> [TASK TO COMPLETE]: Please retype, unchanged, each line from the top of the material below through the line where "[PET-OMAD-S (machine-learned potential)] trigonal" appears.

> [EXCERPTED RECORDS]:
▼▼▼

Computed values

[GGA-PBEsol] alpha-Si3N4 (space group P31c), +1.5% biaxial strain in the (0001) plane, other dimensions held: average nearest-neighbor distance = 1.746 Å, shortest center-to-vertex distance in the N coordination polyhedron = 1.740 Å, longest N bond length in the first coordination shell = 1.766 Å
[Vashishta (force field)] 4H-SiC, started as P63mc: volume per atom = 10.3 Å^3/atom; vs experiment: SiC (24-layer polytype, R3m): volume = 10.37 Å³/atom (diffraction)
[GGA-PBEsol] trigonal BaSi2 (space group P-3m1), -4.5% biaxial strain in the (0001) plane: density of states N(E) averaged over approximately EF ± 0.2 eV = 0.290 states/eV per atom, ⟨vF⟩ = 5.575 10⁵ m/s
[PET-OMat-S (machine-learned potential)] cubic AlNi2Ti (space group Fm-3m): longitudinal sound speed in the polycrystalline material = 6.256 km/s, transverse sound velocity vt of the polycrystalline aggregate = 3.123 km/s, θD from the mean sound velocity = 446.6 K; vs experiment: Debye temperature = 411 K (calorimetric, low-temperature specific heat)
[r²SCAN] rhombohedral AlFeO3 (space group R32), at 4 GPa: largest local magnetic moment (spin contribution) = 3.771 μ_B
[r²SCAN] rhombohedral Fe3Y (space group R-3m), +0.75% uniaxial strain along [0001]: volume per atom = 15.9 Å^3/atom
[PET-OMat-S+D3(BJ) (machine-learned potential)] tetragonal GaIn2As3 (space group I-4m2): volume per atom = 26.6 Å^3/atom
[PET-OMAD-S (machine-learned potential)] trigonal Sn6CuTi10 (space group P-31m): volume per atom = 17.9 Å^3/atom
[r²SCAN] monoclinic ordered Ge0.75Si0.25O2 (space group C2/m): lattice constant a = 8.695 Å, cell length b = 5.656 Å, cell length c = 4.363 Å, mass density = 5.788 g/cm³, average nearest-neighbor distance = 1.823 Å, conventional unit cell angle β = 90.18 degrees
[PET-OMAD-S (machine-learned potential)] alpha-Sn, +1.6% uniaxial strain along [001], other dimensions held: strain energy per atom = 1.654 meV/atom, uniaxial stress σ (positive in tension) = 0.911 GPa
[GGA-PBE] trigonal ordered In0.5Ga0.25Al0.25O (space group P-3m1): lattice constant a = 2.984 Å, cell length c = 13.15 Å, mass density = 6.394 g/cm³, average nearest-neighbor distance = 2.064 Å
[rev-vdW-DF2] monoclinic PbSnBr4 (space group P2/m): calculated band gap = 1.93 eV
[PBE+rVV10L] orthorhombic PtCoFe2 (space group Pmm2), +0.8% biaxial strain in the (001) plane: density of states N(E) averaged over approximately EF ± 0.4 eV = 0.722 states/eV per atom, spin polarisation of the electronic states near the Fermi level = -52.71 %, largest local magnetic moment (spin contribution) = 2.874 μ_B
[GGA-PBE] orthorhombic VWO4 (space group Cmmm): volume per atom = 10.9 Å^3/atom
[GGA-PBE] triclinic CdRbGeAs2 (space group P-1), -3.6% uniaxial strain along [100], other dimensions held (remark: doubtful): hole conductivity effective mass (directional harmonic mean) = 0.784 mₑ
[GGA-PBEsol] orthorhombic ordered Nb0.5Ta2.5ZrSi2 (space group Cmm2): calculated band gap = 0.00 eV
[GGA-PBE] trigonal YLaO3 (space group P3m1): calculated minimum vertical band gap = 3.983 eV
[PET-OMat-S (machine-learned potential)] cubic Co2NiS4 (space group Fd-3m), +1.5% uniaxial strain along [001]: volume per atom = 14.6 Å^3/atom
[DFT-LDA] trigonal GeBiSb3Te7 (space group P3m1) (remark: doubtful: it includes the strain energy of another functional's geometry): ΔHf = -0.11 eV per atom
[GGA-PBEsol] Ti5Al2C3 (space group R-3m): density of states N(E) averaged over approximately EF ± 0.2 eV = 0.314 states/eV per atom
[SevenNet-l3i5 (machine-learned potential)] rhombohedral ordered LiTa0.5Nb0.5O3 (space group R3): volume per atom = 11.0 Å^3/atom
[WC] orthorhombic MoHfP2 (space group Imm2), -3.6% uniaxial strain along [100]: total DOS at the Fermi energy = 0.174 states/eV per atom, ⟨vF⟩ = 3.223 10⁵ m/s
[SevenNet-0 (machine-learned potential)] monoclinic ordered PtNiSi0.5Ge1.5 (space group Pm), +1.5% biaxial strain in the (010) plane: strain energy per atom = 1.307 meV/atom, average in-plane normal stress (+ tensile, − compressive) = 0.956 GPa
[DFT-LDA] monoclinic MnBr2 (space group C2/m): largest local magnetic moment (spin contribution) = 4.233 μ_B; vs experiment: MnBr2 (trigonal, P-3m1): ordered moment = 5 μB (for Mn, 1.35 K)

TaNiSb (P6$_{3}$/mmc, hexagonal) was studied in PET-OMat-S (machine-learned potential), where its volume equals 16.5 A^3/atom. Cu2TeI6 (R-3) was studied in DD-RSH-CAM, where its calculated energy gap equals 2.21 eV. Within PBEsol, Hg$_{5}$S$_{2}$Se$_{2}$Te (R3m, rhombohedral) is found to have a min. optical phonon freq. at Γ (imag. as negative) of 14.85 cm^-1. Within vdW-DF3-opt1, La2YFe3Si6 (C2/m) is found to have a density of states N(E) averaged over approximately E$_{F}$ ± 0.4 eV of 0.745 states/eV per atom. InAl$_{2}$Sb$_{3}$ (I$\bar{4}$m2, tetragonal) was studied in LDA, where its calculated minimum direct band gap equals 0.830 eV. C54 TiGe$_{2}$ (Fddd, orthorhombic) was studied in LDA, where its min. optical phonon freq. at Γ (imag. as negative) equals 92.49 cm^-1. Within LDA, Fe6SnGe (P4/mmm) (on the lattice of Fe6AlGe) is found to have a density of states N(E) averaged over approximately E$_{F}$ ± 0.2 eV of 1.373 states/eV per atom, a degree of spin polarisation around E$_{F}$ of -39.81 % and a maximum local spin moment of 1.806 μ_B. Li2TlSbBr6 (R-3) was studied in PET-OMat-S (machine-learned potential), where its formation energy equals -1.19 eV per atom. Within PBEsol+D3(BJ), Na$_{2}$GaF$_{5}$ (P4/mmm, tetragonal) is found to have a formation energy of -2.62 eV per atom. Within TASK, InFeB2O6 (R-3) (remark: not the ground state) is found to have a maximum local spin moment of 4.319 μ_B. Within r²SCAN+D3(BJ)-ATM, Na2LiAg3C6 (R32) (+0.75% uniaxial strain along [11-20]) is found to have a calculated minimum direct band gap of 2.656 eV. SnPbSi2CGe3 (Cm) was studied in HSE06, where its formation energy equals 0.39 eV per atom. MgCdHgSeTe2 (P1) was studied in PBEsol (remark: doubtful: it relaxed to a cell whose proportions differ from the given one's by over 8%), where its volume equals 31.6 A^3/atom. Within PBEsol, Rb$_{2}$SCl$_{6}$ (Fm$\bar{3}$m, cubic) is found to have an elastic stiffness coefficient c$_{44}$ of 9.47 GPa, a Hill-averaged Poisson ratio of 0.258, a polycrystalline P-wave velocity of 2.901 km s⁻¹, a polycrystalline shear wave velocity of 1.656 km s⁻¹ and an elastic-constant Debye temperature T$_{D}$ of 183.7 K. FeAl (Imma, orthorhombic) was studied in r2SCAN, where its density of states N(E) averaged over approximately E$_{F}$ ± 0.2 eV equals 0.551 states/eV per atom, its average v$_{F}$ equals 3.979 10⁵ m/s, its degree of spin polarisation around E$_{F}$ equals -52.33 % and its maximum local spin moment equals 2.416 μ_B. As measured, FeAl (Pm-3m) has an ordered moment of 0 μB (for Fe). CsKCa$_{2}$P$_{2}$ (P4mm, tetragonal) was studied in PBEsol, where its calculated energy gap equals 1.45 eV. AgCuSn (Pmc2$_{1}$, orthorhombic) was studied in r²SCAN+D3(BJ) (remark: doubtful: it includes the strain energy of another functional's geometry), where its formation energy equals 0.20 eV per atom. TiPtCoAl (F$\bar{4}$3m, cubic) was studied in SCAN (remark: not the ground state), where its formation energy equals -1.11 eV per atom. Within Stillinger-Weber (force field), Zn3Se2Te (I-4m2) (remark: without LO-TO splitting) is found to have an ω$_{max}$(Γ) of 324 cm^-1. K$_{2}$CdGeS$_{4}$ (C2, monoclinic) was studied in DD-RSH-CAM, where its calculated energy gap equals 4.23 eV. In$_{2}$B$_{3}$N$_{5}$ (I$\bar{4}$m2, tetragonal) (under 2 GPa pressure) was studied in r2SCAN (remark: without LO-TO splitting), where its ω$_{max}$(Γ) equals 1050 cm^-1. Ta2PtPd (Amm2) was studied in PBEsol, where its min. optical phonon freq. at Γ (imag. as negative) equals 84.98 cm^-1. Within PBEsol, NaBiF4 (P4/mmm) (remark: doubtful; without LO-TO splitting) is found to have an ω$_{max}$(Γ) of 370 cm^-1. YAlSe$_{3}$ (R3m, rhombohedral) was studied in r²SCAN+rVV10, where its formation energy equals -1.44 eV per atom. Within r2SCAN, Lu$_{2}$ZrIn (P4/mmm, tetragonal) (in the unit cell of Sc$_{2}$ZrIn) is found to have an average nearest-neighbor distance ⟨d$_{NN}$⟩ of 3.126 Å and a mean bond length between the Lu site and its 12 nearest neighbours of 3.210 Å. Within GFN1-xTB (tight binding), In$_{2}$Al$_{5}$P$_{3}$As$_{4}$ (R3m, rhombohedral) is found to have a volume of 22.8 A^3/atom. Ti$_{3}$ReNi$_{2}$ (P4/mmm, tetragonal) (uniaxial strain ε = -1.5% along [100]) was studied in PBEsol, where its min. optical phonon freq. at Γ (imag. as negative) equals 100.7 cm^-1. V2C (R-3m) was studied in GAM, where its formation energy equals -0.07 eV per atom. As measured, V2C (β, hexagonal, P63/mmc) has a formation enthalpy of -147.4 kJ/mol (298 K). GaVO$_{4}$ (Cmcm, orthorhombic) was studied in r2SCAN (remark: doubtful), where its CBM effective mass equals 3.37 m_0. Within r2SCAN, MgScCu$_{2}$ (P6$_{3}$/mmc, hexagonal) is found to have a D$_{calc}$ of 4.929 g cm⁻³, an average nearest-neighbor distance ⟨d$_{NN}$⟩ of 2.584 Å, a unit-cell edge length a of 4.406 Å, a unit-cell edge length c of 7.870 Å and a mean bond length between the Sc site and its 14 nearest neighbours of 2.977 Å. Within HSE06, PtZnC4N4 (P42/mcm) is found to have a calculated energy gap of 5.52 eV. LaY$_{3}$C$_{8}$ (Immm, orthorhombic) was studied in r2SCAN, where its formation energy equals -0.41 eV per atom.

▲▲▲

> [RESPONSE BOX]:
Computed values

[GGA-PBEsol] alpha-Si3N4 (space group P31c), +1.5% biaxial strain in the (0001) plane, other dimensions held: average nearest-neighbor distance = 1.746 Å, shortest center-to-vertex distance in the N coordination polyhedron = 1.740 Å, longest N bond length in the first coordination shell = 1.766 Å
[Vashishta (force field)] 4H-SiC, started as P63mc: volume per atom = 10.3 Å^3/atom; vs experiment: SiC (24-layer polytype, R3m): volume = 10.37 Å³/atom (diffraction)
[GGA-PBEsol] trigonal BaSi2 (space group P-3m1), -4.5% biaxial strain in the (0001) plane: density of states N(E) averaged over approximately EF ± 0.2 eV = 0.290 states/eV per atom, ⟨vF⟩ = 5.575 10⁵ m/s
[PET-OMat-S (machine-learned potential)] cubic AlNi2Ti (space group Fm-3m): longitudinal sound speed in the polycrystalline material = 6.256 km/s, transverse sound velocity vt of the polycrystalline aggregate = 3.123 km/s, θD from the mean sound velocity = 446.6 K; vs experiment: Debye temperature = 411 K (calorimetric, low-temperature specific heat)
[r²SCAN] rhombohedral AlFeO3 (space group R32), at 4 GPa: largest local magnetic moment (spin contribution) = 3.771 μ_B
[r²SCAN] rhombohedral Fe3Y (space group R-3m), +0.75% uniaxial strain along [0001]: volume per atom = 15.9 Å^3/atom
[PET-OMat-S+D3(BJ) (machine-learned potential)] tetragonal GaIn2As3 (space group I-4m2): volume per atom = 26.6 Å^3/atom
[PET-OMAD-S (machine-learned potential)] trigonal Sn6CuTi10 (space group P-31m): volume per atom = 17.9 Å^3/atom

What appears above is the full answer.